**ABOUT THIS TASK:** Every record that follows must be returned word for word.

(Stored items)
▬▬▬▬▬▬▬▬▬▬

Relaxed structures from a DFT study of Mo on Al's site in AlP (F-43m)

They can include metastable forms and reference structures, such as a clean host or a free molecule. Learned potentials proposed many of the starting structures, and made any amorphous part.

A periodic cell (Al63MoP64, charge +2, atomic moments summing to 0.9 μB), relaxed in r2SCAN:
128
Lattice="-10.9567 0 10.9567 0 10.9567 10.9567 -10.9567 10.9567 0" pbc="T T T"
Al -5.473 5.472 0.012
Al -2.774 2.773 0.056
Al -8.173 8.175 0.05
Al -2.772 0.047 2.777
Al -5.49 2.745 2.754
Al -0.048 2.769 2.778
Al -8.209 5.465 2.752
Al -2.749 5.488 2.755
Al -10.914 8.186 2.775
Al -5.467 8.208 2.753
Al -8.192 10.913 2.771
P -4.109 4.108 4.112
P -6.848 6.847 4.111
P -9.588 9.589 4.123
P -12.324 12.322 4.128
Al -5.479 0.007 5.478
Al -8.21 2.744 5.467
Al -2.747 2.744 5.488
Al -10.948 5.476 5.478
Al -5.479 5.476 5.478
Al -0.009 5.476 5.478
Al -13.692 8.216 5.487
Al -8.209 8.209 5.487
Al -2.748 8.209 5.469
Al -5.479 10.947 5.478
Al -10.956 10.954 5.502
Al -8.219 13.693 5.489
P -6.848 4.107 6.843
P -9.591 6.85 6.845
P -4.11 6.847 6.844
P -6.85 9.592 6.846
P -15.063 12.319 6.847
P -12.321 15.062 6.848
P -12.328 9.584 6.852
P -9.586 12.327 6.853
Al -8.185 0.047 8.18
Al -5.467 2.745 8.201
Al -10.91 2.767 8.178
Al -13.694 5.485 8.222
Al -8.209 5.488 8.201
Al -2.748 5.465 8.203
Al -16.426 8.215 8.224
Al -10.956 8.218 8.221
Al -5.489 8.209 8.202
Al -0.044 8.186 8.18
Al -2.765 10.912 8.184
Al -13.693 10.954 8.223
Al -8.22 10.954 8.222
Al -10.957 13.691 8.223
Al -5.486 13.693 8.224
Al -8.218 16.424 8.225
P -9.59 4.125 9.579
P -6.849 6.848 9.585
P -12.327 6.85 9.588
P -15.063 9.585 9.59
P -9.589 9.587 9.586
P -4.124 9.591 9.58
P -17.787 12.324 9.582
P -12.326 12.324 9.587
P -6.851 12.326 9.588
P -15.066 15.064 9.586
P -9.587 15.062 9.59
P -12.326 17.789 9.582
Al -8.182 2.775 10.9
Al -5.482 5.474 10.943
Al -2.784 8.176 10.904
Al -10.957 5.494 10.956
Al -13.693 8.218 10.961
Al -8.221 8.218 10.951
Al -16.418 10.954 10.957
Al -10.957 10.955 10.956
Al -5.496 10.955 10.956
Al -13.694 13.691 10.952
Al -8.22 13.691 10.961
Al -10.956 16.419 10.956
Mo -10.953 21.884 10.96
P -12.324 4.126 12.332
P -15.065 6.848 12.327
P -9.586 6.85 12.324
P -17.79 9.589 12.333
P -12.325 9.587 12.326
P -6.851 9.585 12.323
P -20.566 12.337 12.277
P -15.063 12.326 12.324
P -9.588 12.324 12.325
P -4.127 12.323 12.331
P -17.807 15.064 12.328
P -12.326 15.062 12.322
P -6.848 15.064 12.327
P -15.071 17.799 12.328
P -9.587 17.79 12.331
P -12.34 20.536 12.301
Al -8.219 5.486 13.691
Al -10.958 8.218 13.691
Al -5.488 8.216 13.689
Al -13.693 10.954 13.69
Al -8.221 10.955 13.69
Al -16.427 13.693 13.689
Al -10.956 13.691 13.689
Al -13.695 16.424 13.688
P -12.323 6.85 15.067
P -15.064 9.592 15.066
P -9.586 9.584 15.06
P -17.811 12.335 15.058
P -12.328 12.327 15.059
P -6.85 12.32 15.065
P -20.535 15.062 15.063
P -15.068 15.067 15.063
P -9.592 15.062 15.065
P -17.805 17.804 15.065
P -12.334 17.803 15.061
P -15.064 20.533 15.062
Al -8.221 8.216 16.427
Al -10.957 10.954 16.41
Al -13.694 13.693 16.423
Al -16.436 16.434 16.435
P -12.325 9.59 17.788
P -15.059 12.335 17.811
P -9.59 12.322 17.785
P -17.803 15.066 17.806
P -12.335 15.06 17.807
P -20.537 17.803 17.808
P -15.066 17.803 17.804
P -17.806 20.534 17.808
P -15.062 15.062 20.541
P -17.799 17.798 20.542
P -12.301 12.329 20.598
P -20.533 20.535 20.568

A periodic cell (Al26MoP27, charge +1, atomic moments summing to 1.6 μB), relaxed in r2SCAN:
54
Lattice="-8.2175 0 8.2175 0 8.2175 8.2175 -8.2175 8.2175 0" pbc="T T T"
Al -2.743 2.748 0.035
Al -5.446 5.449 0.026
Al -0.035 2.752 2.744
Al -2.75 5.482 2.75
Al -2.76 0.043 2.759
Al -8.196 5.449 2.773
Al -5.46 8.209 2.758
P -4.109 4.102 4.109
P -6.848 6.856 4.11
P -9.583 9.59 4.12
Al -0.028 5.451 5.447
Al -5.458 0.043 5.459
Al -8.186 2.748 5.476
Al -10.949 5.482 5.487
Al -5.47 5.481 5.466
Al -8.217 8.212 5.487
Al -2.754 8.207 5.465
Al -5.486 10.949 5.486
Al -10.952 10.96 5.482
P -6.844 4.131 6.841
P -4.115 6.856 6.845
P -6.85 9.585 6.849
P -9.585 6.849 6.851
P -12.314 9.591 6.852
P -9.581 12.326 6.855
Al -5.473 2.752 8.181
Al -8.217 5.483 8.218
Al -2.772 5.451 8.188
Al -10.949 8.212 8.218
Al -5.487 8.213 8.218
Al -8.217 10.943 8.218
Mo -8.211 16.374 8.225
P -9.594 4.132 9.592
P -6.851 6.849 9.585
P -12.324 6.857 9.589
P -15.076 9.591 9.574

▬▬▬▬▬▬▬▬▬▬

**RESULT FOR THIS EXERCISE:**
Relaxed structures from a DFT study of Mo on Al's site in AlP (F-43m)

They can include metastable forms and reference structures, such as a clean host or a free molecule. Learned potentials proposed many of the starting structures, and made any amorphous part.

A periodic cell (Al63MoP64, charge +2, atomic moments summing to 0.9 μB), relaxed in r2SCAN:
128
Lattice="-10.9567 0 10.9567 0 10.9567 10.9567 -10.9567 10.9567 0" pbc="T T T"
Al -5.473 5.472 0.012
Al -2.774 2.773 0.056
Al -8.173 8.175 0.05
Al -2.772 0.047 2.777
Al -5.49 2.745 2.754
Al -0.048 2.769 2.778
Al -8.209 5.465 2.752
Al -2.749 5.488 2.755
Al -10.914 8.186 2.775
Al -5.467 8.208 2.753
Al -8.192 10.913 2.771
P -4.109 4.108 4.112
P -6.848 6.847 4.111
P -9.588 9.589 4.123
P -12.324 12.322 4.128
Al -5.479 0.007 5.478
Al -8.21 2.744 5.467
Al -2.747 2.744 5.488
Al -10.948 5.476 5.478
Al -5.479 5.476 5.478
Al -0.009 5.476 5.478
Al -13.692 8.216 5.487
Al -8.209 8.209 5.487
Al -2.748 8.209 5.469
Al -5.479 10.947 5.478
Al -10.956 10.954 5.502
Al -8.219 13.693 5.489
P -6.848 4.107 6.843
P -9.591 6.85 6.845
P -4.11 6.847 6.844
P -6.85 9.592 6.846
P -15.063 12.319 6.847
P -12.321 15.062 6.848
P -12.328 9.584 6.852
P -9.586 12.327 6.853
Al -8.185 0.047 8.18
Al -5.467 2.745 8.201
Al -10.91 2.767 8.178
Al -13.694 5.485 8.222
Al -8.209 5.488 8.201
Al -2.748 5.465 8.203
Al -16.426 8.215 8.224
Al -10.956 8.218 8.221
Al -5.489 8.209 8.202
Al -0.044 8.186 8.18
Al -2.765 10.912 8.184
Al -13.693 10.954 8.223
Al -8.22 10.954 8.222
Al -10.957 13.691 8.223
Al -5.486 13.693 8.224
Al -8.218 16.424 8.225
P -9.59 4.125 9.579
P -6.849 6.848 9.585
P -12.327 6.85 9.588
P -15.063 9.585 9.59
P -9.589 9.587 9.586
P -4.124 9.591 9.58
P -17.787 12.324 9.582
P -12.326 12.324 9.587
P -6.851 12.326 9.588
P -15.066 15.064 9.586
P -9.587 15.062 9.59
P -12.326 17.789 9.582
Al -8.182 2.775 10.9
Al -5.482 5.474 10.943
Al -2.784 8.176 10.904
Al -10.957 5.494 10.956
Al -13.693 8.218 10.961
Al -8.221 8.218 10.951
Al -16.418 10.954 10.957
Al -10.957 10.955 10.956
Al -5.496 10.955 10.956
Al -13.694 13.691 10.952
Al -8.22 13.691 10.961
Al -10.956 16.419 10.956
Mo -10.953 21.884 10.96
P -12.324 4.126 12.332
P -15.065 6.848 12.327
P -9.586 6.85 12.324
P -17.79 9.589 12.333
P -12.325 9.587 12.326
P -6.851 9.585 12.323
P -20.566 12.337 12.277
P -15.063 12.326 12.324
P -9.588 12.324 12.325
P -4.127 12.323 12.331
P -17.807 15.064 12.328
P -12.326 15.062 12.322
P -6.848 15.064 12.327
P -15.071 17.799 12.328
P -9.587 17.79 12.331
P -12.34 20.536 12.301
Al -8.219 5.486 13.691
Al -10.958 8.218 13.691
Al -5.488 8.216 13.689
Al -13.693 10.954 13.69
Al -8.221 10.955 13.69
Al -16.427 13.693 13.689
Al -10.956 13.691 13.689
Al -13.695 16.424 13.688
P -12.323 6.85 15.067
P -15.064 9.592 15.066
P -9.586 9.584 15.06
P -17.811 12.335 15.058
P -12.328 12.327 15.059
P -6.85 12.32 15.065
P -20.535 15.062 15.063
P -15.068 15.067 15.063
P -9.592 15.062 15.065
P -17.805 17.804 15.065
P -12.334 17.803 15.061
P -15.064 20.533 15.062
Al -8.221 8.216 16.427
Al -10.957 10.954 16.41
Al -13.694 13.693 16.423
Al -16.436 16.434 16.435
P -12.325 9.59 17.788
P -15.059 12.335 17.811
P -9.59 12.322 17.785
P -17.803 15.066 17.806
P -12.335 15.06 17.807
P -20.537 17.803 17.808
P -15.066 17.803 17.804
P -17.806 20.534 17.808
P -15.062 15.062 20.541
P -17.799 17.798 20.542
P -12.301 12.329 20.598
P -20.533 20.535 20.568

A periodic cell (Al26MoP27, charge +1, atomic moments summing to 1.6 μB), relaxed in r2SCAN:
54
Lattice="-8.2175 0 8.2175 0 8.2175 8.2175 -8.2175 8.2175 0" pbc="T T T"
Al -2.743 2.748 0.035
Al -5.446 5.449 0.026
Al -0.035 2.752 2.744
Al -2.75 5.482 2.75
Al -2.76 0.043 2.759
Al -8.196 5.449 2.773
Al -5.46 8.209 2.758
P -4.109 4.102 4.109
P -6.848 6.856 4.11
P -9.583 9.59 4.12
Al -0.028 5.451 5.447
Al -5.458 0.043 5.459
Al -8.186 2.748 5.476
Al -10.949 5.482 5.487
Al -5.47 5.481 5.466
Al -8.217 8.212 5.487
Al -2.754 8.207 5.465
Al -5.486 10.949 5.486
Al -10.952 10.96 5.482
P -6.844 4.131 6.841
P -4.115 6.856 6.845
P -6.85 9.585 6.849
P -9.585 6.849 6.851
P -12.314 9.591 6.852
P -9.581 12.326 6.855
Al -5.473 2.752 8.181
Al -8.217 5.483 8.218
Al -2.772 5.451 8.188
Al -10.949 8.212 8.218
Al -5.487 8.213 8.218
Al -8.217 10.943 8.218
Mo -8.211 16.374 8.225
P -9.594 4.132 9.592
P -6.851 6.849 9.585
P -12.324 6.857 9.589
P -15.076 9.591 9.574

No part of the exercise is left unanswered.